Tuesday, July 27, 2010

Various Artists: Classic Sounds of New Orleans

Various Artists
Classic Sounds of New Orleans
Rating: 4.0/5.0
Label: Smithsonian Folkways


Depending on a listener's opinion of old-time jazz and blues, Classic Sounds of New Orleans will either be tediously inaccessible or a small but essential piece in that big puzzle of America's musical past. It focuses on a single region's musical heritage for a relatively brief period, primarily from the late 1940s to the early 1960s, though many of its songs date much further back. Some of the tracks have dodgy sound quality - lo-fi years before bands deliberately tried to sound like they were recording from the depths of a flushing toilet - and don't necessarily lend themselves to a lifetime of repeated listening. Still other inclusions, like a shoeshine boy singing "Hambone" in the French Quarter, street musician Freddie L. Small providing a harmonica-only version of a jazz standard, street vendor Dora Bliggen shouting about blackberries and Baby Dodds simply drumming for a couple minutes, seem best served in a classroom setting or for gravely serious discussion among that bearded professorial set for whom Moses Asch remains a patron saint.

But the album is also audio archiving at its finest, again confirming Smithsonian Folkways' standing as one of the most trustworthy record labels in terms of musical preservation. Its packaging is stellar, if anyone cares about that type of stuff anymore, while the release's overall aesthetics are faithful to the styles and sounds of the New Orleans jazz and blues represented here. Its front cover is a reprint of Doc Paulin's Marching Band and the back cover is that of The First Kid Clayton Session; between those covers, period photos of musicians with nicknames like "Snooks" Eaglin and "Wolfman" Washington help put the listener in a Crescent City mindset. The liner notes written by Coppin State professor Robert H. Cataliotti contain background information about the origins of these recordings as well as a history of each track, are richly detailed and examine these songs from the perspective of how they fit into both African American culture and New Orleans folklore.

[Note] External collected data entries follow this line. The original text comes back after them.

Relaxed structures: PbV2O6

Shear strain was applied to PbV2O6 between [001] and [010]. The strain is the decrease of the right angle between them, in hundredths of a radian. Indices refer to the conventional cell of the ordered crystal (Pnma). Only the atoms relaxed in the strained cells.

PbV2O6 (Pnma), relaxed in PBEsol (Quantum ESPRESSO):
{"group": "Pnma", "cell": {"a": 9.771, "b": 3.62, "c": 12.691}, "sites": [["O", "4c", 0.0187, 0.75, 0.2437], ["O", "4c", 0.0299, 0.25, 0.4089], ["O", "4c", 0.1075, 0.75, 0.9732], ["O", "4c", 0.1752, 0.25, 0.6028], ["O", "4c", 0.1887, 0.75, 0.4304], ["O", "4c", 0.225, 0.75, 0.7844], ["Pb", "4c", 0.1301, 0.25, 0.1189], ["V", "4c", 0.0062, 0.25, 0.6277], ["V", "4c", 0.2388, 0.25, 0.4086]]}

PbV2O6 (Pnma), +1.2% shear strain between [001] and [010], relaxed in PBEsol (Quantum ESPRESSO):
{"group": "P2_1/c", "cell": {"a": 3.62, "b": 9.77, "c": 13.158, "beta": 105.28}, "sites": [["O", "4e", 0.003, 0.5187, 0.2564], ["O", "4e", 0.1484, 0.6751, 0.8972], ["O", "4e", 0.1811, 0.1887, 0.4304], ["O", "4e", 0.2759, 0.6075, 0.5269], ["O", "4e", 0.3402, 0.5299, 0.0912], ["O", "4e", 0.4614, 0.725, 0.7157], ["Pb", "4e", 0.3653, 0.1302, 0.1187], ["V", "4e", 0.1237, 0.5062, 0.8722], ["V", "4e", 0.3402, 0.7388, 0.0916]]}

PbV2O6 (Pnma), +2.4% shear strain between [001] and [010], relaxed in PBEsol (Quantum ESPRESSO):
{"group": "P2_1/c", "cell": {"a": 3.62, "b": 9.77, "c": 13.117, "beta": 104.64}, "sites": [["O", "4e", 0.0011, 0.0184, 0.244], ["O", "4e", 0.1498, 0.6754, 0.8975], ["O", "4e", 0.1818, 0.1887, 0.4304], ["O", "4e", 0.2751, 0.6074, 0.5271], ["O", "4e", 0.3388, 0.5298, 0.0908], ["O", "4e", 0.4572, 0.7254, 0.7158], ["Pb", "4e", 0.3611, 0.1304, 0.1185], ["V", "4e", 0.1259, 0.5064, 0.8725], ["V", "4e", 0.3388, 0.7387, 0.0916]]}

PbV2O6 (Pnma), +3.6% shear strain between [001] and [010], relaxed in PBEsol (Quantum ESPRESSO):
{"group": "P2_1/c", "cell": {"a": 3.62, "b": 9.77, "c": 13.076, "beta": 104.0}, "sites": [["O", "4e", 0.0057, 0.0179, 0.2444], ["O", "4e", 0.1516, 0.6758, 0.8979], ["O", "4e", 0.1827, 0.1887, 0.4303], ["O", "4e", 0.2745, 0.6074, 0.5276], ["O", "4e", 0.3372, 0.5295, 0.0904], ["O", "4e", 0.453, 0.7261, 0.716], ["Pb", "4e", 0.3565, 0.1308, 0.1181], ["V", "4e", 0.1284, 0.5066, 0.8729], ["V", "4e", 0.3373, 0.7386, 0.0917]]}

Classic Sounds should not be dismissed as purely a specialist's release or as something only to be studied with detachment. The bulk of the album is thoroughly enjoyable, especially in moments that capture New Orleans' buoyant and jubilant spirit, like the jazzy bounce of the Eureka Brass Band's "Just a Little While to Stay Here," the ragtime piano medley of H.J. Boiusseau's versions of "Take Your Big Leg Off Me/Easy Rider/Mama Don't 'Low No Music Playing Here" and the wildly mad horns and vocals Jimmy "Kid" Clayton and his band bring to "Jimmy's Blues" and "Corrine, Corrina." Other songs are far less joyous and pack an emotional wallop like only the best blues can, especially Doc Paulin's rendition of the spiritual funeral procession song "We Shall Walk Through the Streets of the City," the murder fantasy of "Careless Love ("I'll dig your grave/ I'll dig it with a silver spade") and the beware-of-stones-that-you-throw sentiment that Roosevelt Sykes brings to "Please Don't Talk About Me When I'm Gone." With its mournful vocals and simple guitar melody, Eaglin's interpretation of "Saint James Infirmary" also ranks as one of the album's more harrowing tracks, while Sister Dora Alexander's "Times Done Changed" expresses a dread for the present and a perhaps naive nostalgia for days long gone that could apply to nearly any generation.

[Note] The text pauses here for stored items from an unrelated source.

O 6.167 2.353 23.264
O 8.862 2.613 23.288
O 4.776 7.357 23.289
O 0.578 0.663 23.741
O 3.96 3.979 23.734
O 0.4 3.232 23.809
Hf 7.22 6.594 23.799
Hf 1.334 6.88 23.841
H 3.272 2.823 24.274
O 7.225 8.655 24.257
O 8.585 10.908 24.255
O 3.108 1.822 24.389
Hf 9.705 4.207 24.526
Hf 7.52 1.707 24.682
Hf 10.483 10.229 24.678
O 6.111 0.205 24.939
O 10.905 5.913 24.9
O 3.737 9.233 24.857
O 5.704 5.802 25.024
O 2.792 6.36 25.102
O 0.575 8.51 25.242
Hf 4.115 0.119 25.257
Hf 1.066 1.873 25.314
O 8.027 3.515 25.496
O 8.365 6.275 25.496
Hf 4.487 7.462 25.618
Hf 3.877 4.488 25.72
Hf 7.288 9.909 26.08
O 10.763 0.559 26.21
O 10.573 3.135 26.205
O 2.182 3.509 26.225
O 9.268 9.142 26.206
Zn 6.79 4.726 26.308
O 2.343 0.367 26.426
O 5.226 3.205 26.416
Hf 10.004 7.117 26.356
O 7.908 0.979 26.641
O 6.043 8.323 26.575

A periodic cell (Ga10HHf40In30O160Zn20, charge -1), relaxed in r2SCAN:
261
Lattice="11 0 0 0 11 0 0 0 26.6804" pbc="T T T"
O 2.351 2.937 0.156
O 4.314 5.556 0.295
In 1.766 9.182 0.29
O 5.084 0.02 0.497
O 3.513 8.163 0.693
Ga 0.9 4.005 0.833
In 9.637 1.864 0.951
O 10.599 5.421 0.966
Zn 5.058 1.905 1.081
O 0.403 7.823 1.17
O 7.004 5.286 1.418
Zn 6.924 7.359 1.395
O 7.423 9.65 1.49
O 8.865 7.343 1.565
In 1.972 1.032 1.677
In 9.631 9.425 1.786
In 4.903 9.471 1.903
O 0.707 10.295 1.858
O 0.509 2.575 2.011
O 1.976 5.035 2.014
In 3.683 6.451 2.079
Zn 7.205 0.427 2.252
In 8.9 5.271 2.318
Ga 0.743 6.444 2.418
O 9.211 0.429 2.49
O 3.614 2.123 2.483
O 6.441 2.285 2.478
Zn 5.96 4.128 2.514
O 5.401 7.573 2.74
O 9.109 3.221 2.773
O 3.139 10.392 2.794
Zn 3.044 3.752 3.332
O 2.138 7.367 3.256
O 4.605 5.006 3.5
O 5.771 10.688 3.528
In 1.544 9.299 3.632
O 10.505 5.94 3.684
Zn 4.175 0.769 3.824
O 10.265 9.102 3.874
Zn 7.733 2.428 3.961
In 10.974 3.361 4.014
O 7.875 5.626 4.228
O 0.614 1.311 4.377
In 9.921 0.125 4.52
In 5.764 6.586 4.656
In 9.236 7.386 4.651
O 1.844 3.965 4.792
O 7.28 8.098 4.9
O 7.98 0.696 4.955
In 6.621 9.95 5.308
O 3.456 1.304 5.481
O 7.031 3.105 5.676
O 9.767 3.681 5.66
O 3.824 6.919 5.672
O 1.832 9.333 5.716
Ga 8.072 4.663 5.851
In 2.592 5.277 6.208
In 1.504 1.119 6.259
O 4.729 9.708 6.333
O 6.299 5.518 6.365
O 9.9 7.912 6.549
Ga 3.324 8.481 6.493
O 10.601 -0.001 6.551
Ga 4.239 0.412 6.894
Zn 5.479 3.601 6.854
In 7.605 1.435 6.956
Zn 0.311 9.161 6.963
O 7.426 10.36 7.209
O 5.54 1.58 7.413
O 3.806 4.239 7.493
O 8.782 5.305 7.475
O 1 5.518 7.478
In 10.558 3.97 7.67
O 2.721 0.296 7.913
O 0.822 2.24 7.943
Ga 9.132 7.046 7.935
O 9.051 2.321 8.094
Zn 6.357 6.059 8.175
O 2.804 8.098 8.232
In 10.281 0.562 8.57
O 6.314 4.078 8.806
O 7.526 7.556 8.753
O 0.482 9.748 8.864
Zn 1.458 6.72 8.961
In 7.005 9.671 9.092
O 10.4 7.014 9.285
Zn 5.392 1.304 9.414
Zn 2.114 1.925 9.357
In 4.294 4.458 9.542
In 2.62 9.785 9.514
O 4.951 10.371 9.6
O 7.259 1.194 9.715
O 9.032 10.018 9.739
In 7.997 3.351 9.754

In any collection like Classic Sounds of New Orleans, there will inevitably be some notable exclusions - "James Alley Blues" immediately comes to mind - but it's impossible to summarize an entire city's musical history on a single disc. Though all of the songs here have been previously released, they come from impossible-to-find albums and the broad overview that Classic Sounds provides is timely and welcome. Its appeal to a mass audience may be limited, and it's not an album that can easily be listened to start-to-finish, but it almost perfectly documents the key characteristics of New Orleans' diverse musical personality.